# [WHAT THE TASK ASKS]
From the records below, transcribe only the lines running from the one with "Nb 1.596 4.539 10.785" through the one with "Nb 4.797 6.843 12.963". Keep both of those end lines.

Stored data

Start of Block

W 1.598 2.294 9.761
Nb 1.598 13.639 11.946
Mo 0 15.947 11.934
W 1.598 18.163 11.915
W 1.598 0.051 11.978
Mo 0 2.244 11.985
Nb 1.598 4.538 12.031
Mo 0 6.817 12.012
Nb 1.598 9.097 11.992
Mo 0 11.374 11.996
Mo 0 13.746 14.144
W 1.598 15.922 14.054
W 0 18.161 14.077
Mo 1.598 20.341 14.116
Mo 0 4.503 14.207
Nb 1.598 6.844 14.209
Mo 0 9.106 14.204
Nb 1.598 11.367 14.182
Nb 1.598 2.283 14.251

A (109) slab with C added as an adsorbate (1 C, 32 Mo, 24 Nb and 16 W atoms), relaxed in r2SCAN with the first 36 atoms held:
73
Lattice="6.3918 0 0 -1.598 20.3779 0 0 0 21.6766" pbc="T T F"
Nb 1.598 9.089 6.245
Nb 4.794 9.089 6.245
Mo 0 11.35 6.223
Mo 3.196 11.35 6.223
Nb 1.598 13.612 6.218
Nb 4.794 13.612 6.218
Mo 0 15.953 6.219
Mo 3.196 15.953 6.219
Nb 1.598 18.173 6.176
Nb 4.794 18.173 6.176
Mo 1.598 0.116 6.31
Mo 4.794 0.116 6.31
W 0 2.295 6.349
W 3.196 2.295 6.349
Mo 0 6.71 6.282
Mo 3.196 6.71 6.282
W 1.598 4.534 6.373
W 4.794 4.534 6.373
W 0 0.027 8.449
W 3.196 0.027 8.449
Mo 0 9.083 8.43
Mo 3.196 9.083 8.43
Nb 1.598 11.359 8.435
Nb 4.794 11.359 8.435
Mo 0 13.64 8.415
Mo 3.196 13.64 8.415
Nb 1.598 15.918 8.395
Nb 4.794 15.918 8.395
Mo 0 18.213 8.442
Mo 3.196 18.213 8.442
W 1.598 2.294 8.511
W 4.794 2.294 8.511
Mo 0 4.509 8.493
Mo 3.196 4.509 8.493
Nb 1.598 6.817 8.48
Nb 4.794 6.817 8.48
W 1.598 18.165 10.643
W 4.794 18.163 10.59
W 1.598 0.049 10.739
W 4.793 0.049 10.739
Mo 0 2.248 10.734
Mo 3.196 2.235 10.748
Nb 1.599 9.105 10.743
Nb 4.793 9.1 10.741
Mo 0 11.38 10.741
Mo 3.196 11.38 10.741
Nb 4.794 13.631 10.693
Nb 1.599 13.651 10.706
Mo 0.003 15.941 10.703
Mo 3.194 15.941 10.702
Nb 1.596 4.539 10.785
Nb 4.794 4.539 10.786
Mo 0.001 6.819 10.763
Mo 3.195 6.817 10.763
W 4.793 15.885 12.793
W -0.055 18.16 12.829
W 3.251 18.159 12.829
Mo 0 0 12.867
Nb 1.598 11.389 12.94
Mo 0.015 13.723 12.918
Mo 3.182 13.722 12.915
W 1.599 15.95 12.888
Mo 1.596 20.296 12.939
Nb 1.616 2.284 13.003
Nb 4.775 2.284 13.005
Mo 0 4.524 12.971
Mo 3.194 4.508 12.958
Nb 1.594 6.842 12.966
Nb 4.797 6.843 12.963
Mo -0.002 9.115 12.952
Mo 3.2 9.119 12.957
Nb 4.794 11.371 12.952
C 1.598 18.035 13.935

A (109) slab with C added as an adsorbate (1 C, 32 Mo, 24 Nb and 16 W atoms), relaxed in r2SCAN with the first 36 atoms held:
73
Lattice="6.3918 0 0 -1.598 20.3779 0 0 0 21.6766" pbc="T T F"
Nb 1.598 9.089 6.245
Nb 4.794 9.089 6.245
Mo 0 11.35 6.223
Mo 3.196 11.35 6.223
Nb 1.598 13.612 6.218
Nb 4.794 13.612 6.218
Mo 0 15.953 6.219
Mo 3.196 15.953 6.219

End of Block
Start of Block

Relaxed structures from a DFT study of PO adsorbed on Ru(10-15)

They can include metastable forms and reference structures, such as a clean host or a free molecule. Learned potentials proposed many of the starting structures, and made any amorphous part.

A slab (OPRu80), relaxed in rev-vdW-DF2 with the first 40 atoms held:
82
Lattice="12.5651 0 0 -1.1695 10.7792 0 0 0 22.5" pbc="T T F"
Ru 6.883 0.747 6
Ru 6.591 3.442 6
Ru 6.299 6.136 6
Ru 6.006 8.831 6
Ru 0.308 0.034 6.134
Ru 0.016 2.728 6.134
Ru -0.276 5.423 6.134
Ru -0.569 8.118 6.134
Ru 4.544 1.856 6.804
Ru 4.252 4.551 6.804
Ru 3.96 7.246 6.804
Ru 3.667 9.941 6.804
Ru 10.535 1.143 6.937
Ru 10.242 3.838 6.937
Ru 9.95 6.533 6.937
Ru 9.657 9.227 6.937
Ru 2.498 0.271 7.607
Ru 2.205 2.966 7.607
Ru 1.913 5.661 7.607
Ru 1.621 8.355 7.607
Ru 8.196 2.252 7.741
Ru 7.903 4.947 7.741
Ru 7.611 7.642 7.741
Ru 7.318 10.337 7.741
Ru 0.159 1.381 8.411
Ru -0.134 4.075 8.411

End of Block
Start of Block

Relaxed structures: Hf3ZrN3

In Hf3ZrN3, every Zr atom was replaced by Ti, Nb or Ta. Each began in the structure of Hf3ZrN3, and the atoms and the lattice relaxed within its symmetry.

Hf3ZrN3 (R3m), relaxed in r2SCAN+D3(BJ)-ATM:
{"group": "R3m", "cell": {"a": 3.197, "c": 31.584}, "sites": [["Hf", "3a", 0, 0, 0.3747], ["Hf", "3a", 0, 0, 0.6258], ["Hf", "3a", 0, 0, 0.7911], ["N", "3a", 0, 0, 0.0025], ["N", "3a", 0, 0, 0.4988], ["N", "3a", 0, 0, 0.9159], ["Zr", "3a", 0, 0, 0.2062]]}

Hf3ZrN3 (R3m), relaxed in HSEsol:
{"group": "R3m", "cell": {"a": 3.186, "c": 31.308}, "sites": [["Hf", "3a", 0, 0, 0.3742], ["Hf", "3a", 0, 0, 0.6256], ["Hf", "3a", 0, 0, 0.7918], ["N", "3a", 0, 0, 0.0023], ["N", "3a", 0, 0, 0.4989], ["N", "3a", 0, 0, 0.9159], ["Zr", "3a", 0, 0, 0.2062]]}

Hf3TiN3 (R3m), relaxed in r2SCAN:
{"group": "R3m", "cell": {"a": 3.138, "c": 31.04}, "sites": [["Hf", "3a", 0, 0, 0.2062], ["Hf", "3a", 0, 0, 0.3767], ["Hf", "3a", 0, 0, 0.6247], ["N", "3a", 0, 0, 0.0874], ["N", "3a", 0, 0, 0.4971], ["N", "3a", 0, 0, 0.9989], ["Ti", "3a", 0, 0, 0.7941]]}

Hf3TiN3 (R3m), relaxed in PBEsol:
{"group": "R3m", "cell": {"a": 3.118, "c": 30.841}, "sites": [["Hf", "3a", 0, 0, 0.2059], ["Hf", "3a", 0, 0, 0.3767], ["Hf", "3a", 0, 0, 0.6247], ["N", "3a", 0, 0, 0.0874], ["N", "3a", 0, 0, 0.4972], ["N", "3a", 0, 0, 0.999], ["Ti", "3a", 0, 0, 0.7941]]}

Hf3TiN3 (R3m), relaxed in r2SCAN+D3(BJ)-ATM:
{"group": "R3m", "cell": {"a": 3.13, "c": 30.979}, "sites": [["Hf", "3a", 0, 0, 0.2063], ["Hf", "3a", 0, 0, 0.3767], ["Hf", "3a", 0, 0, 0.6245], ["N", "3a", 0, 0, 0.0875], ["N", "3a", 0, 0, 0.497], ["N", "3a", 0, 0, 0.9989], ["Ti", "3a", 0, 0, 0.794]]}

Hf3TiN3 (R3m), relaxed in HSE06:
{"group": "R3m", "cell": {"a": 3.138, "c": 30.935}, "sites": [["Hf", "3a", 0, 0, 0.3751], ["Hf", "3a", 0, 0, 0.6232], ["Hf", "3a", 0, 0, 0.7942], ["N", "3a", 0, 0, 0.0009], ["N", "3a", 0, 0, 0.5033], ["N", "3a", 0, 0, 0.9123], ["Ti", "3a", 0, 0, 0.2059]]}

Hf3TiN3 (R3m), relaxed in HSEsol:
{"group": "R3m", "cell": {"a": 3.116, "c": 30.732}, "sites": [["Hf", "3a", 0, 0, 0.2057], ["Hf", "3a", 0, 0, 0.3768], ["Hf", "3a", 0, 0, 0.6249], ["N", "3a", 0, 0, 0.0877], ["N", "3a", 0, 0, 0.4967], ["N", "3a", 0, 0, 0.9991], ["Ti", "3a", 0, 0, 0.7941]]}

End of Block

# [TASK RESPONSE]
Nb 1.596 4.539 10.785
Nb 4.794 4.539 10.786
Mo 0.001 6.819 10.763
Mo 3.195 6.817 10.763
W 4.793 15.885 12.793
W -0.055 18.16 12.829
W 3.251 18.159 12.829
Mo 0 0 12.867
Nb 1.598 11.389 12.94
Mo 0.015 13.723 12.918
Mo 3.182 13.722 12.915
W 1.599 15.95 12.888
Mo 1.596 20.296 12.939
Nb 1.616 2.284 13.003
Nb 4.775 2.284 13.005
Mo 0 4.524 12.971
Mo 3.194 4.508 12.958
Nb 1.594 6.842 12.966
Nb 4.797 6.843 12.963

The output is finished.